Keep doing the stuff you used to enjoy too and don't withdraw. Hopefully that'll start to change your outlook and help you find things fun again. There's also some great stuff in the Pastebin that might be able to help you pull through with depression, I suggest taking a look at this one as a starting point.
http://slatestarcodex.com/2014/06/16/things-that-sometimes-help-if-youre-depressed/
>>
So I've been going out of my shell a lot more. Right now I'm trying to actually make friends, cause I've never actually had friends before. I joined this latin dance club at college and I am on good terms with a lot of people. I went out clubbing with a few people (I've never been clubbing before) by accident, but I love to dance so I ended up having a great night. And the others seemed to have a great night too.

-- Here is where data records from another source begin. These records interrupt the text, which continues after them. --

# Predictions of a model fitted to DFT (not calculations)

ML-r2SCAN with HSE06 band edges predicts that Ti_{Ta} in gallium orthotantalate (GaTaO4) (P2/c) (remark: further charges may be stable) has a transition level ε(0/1-) measured from the VBM of 1.12 eV.
ML-r2SCAN+U predicts that Bi5FeMn3Li9O23 (C2) has an estimated energy band gap of 1.23 eV.
ML-DFT (r2SCAN) predicts that W2TaTiC4 (P-3m1) has a shear modulus μ of 226 GPa.
an ML model of a dielectric-dependent hybrid + spin-orbit coupling gives SrSnO3/YInO3 on a (001) LaInO3 substrate (remark: this method failed a lab check) a band offset CBM(second layer) − CBM(first layer) of 1.35 eV.
ML-DFT (r2SCAN) gives a (11-20)-oriented Pt7Yb3Ca surface (R-3c) a work function of 3.96 eV.
ML-r2SCAN+rVV10 predicts that TiCoSb(110) (F-43m)/TiSe2(0001) (P-3m1) (remark: this method failed a lab check) has an ideal work of separation of 1.12 J m⁻².
ML-DFT (r2SCAN) predicts that Al3Zr5 (P4/mmm) has a shear modulus μ of 47.2 GPa.
ML-r2SCAN with HSE06 band edges predicts that Ca vacancy in Ca3Ag2Zn2As4 (Pm) (remark: further charges may be stable) has a transition level ε(0/1-) measured from the VBM of 0.01 eV.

I only see these people once a week. The following week we were really happy to see eachother. The next week they went out again, but I couldn't go out because of exams, so I couldn't go out with them. Then the following week they went out again, but I couldn't go out because of exams. Then I noticed that they were hanging out with me less and the few of them were hanging out with eachother as their own group. And now they're not inviting me out to go clubbing or parties.

So now I need to know -- the key to having friends and maintaining friendships is to hang out outside of things that require us to be together, right? And that I can't deny them two times in a row, right?
>>
>>17745251
>So now I need to know -- the key to having friends and maintaining friendships is to hang out outside of things that require us to be together, right?
Bingo.

>And that I can't deny them two times in a row, right?
You can, but the more times you decline invitations to hang out with them the more likely they are to not invite you out again. Better to accept and bail early if possible. And if you decline suggest alternatives - and follow through - or take the initiative and ask about hanging out with them some time yourself to get back in their good graces. You have to take steps to maintain and grow the friendships you're making yourself. Ask yourself what you've done to do that so far.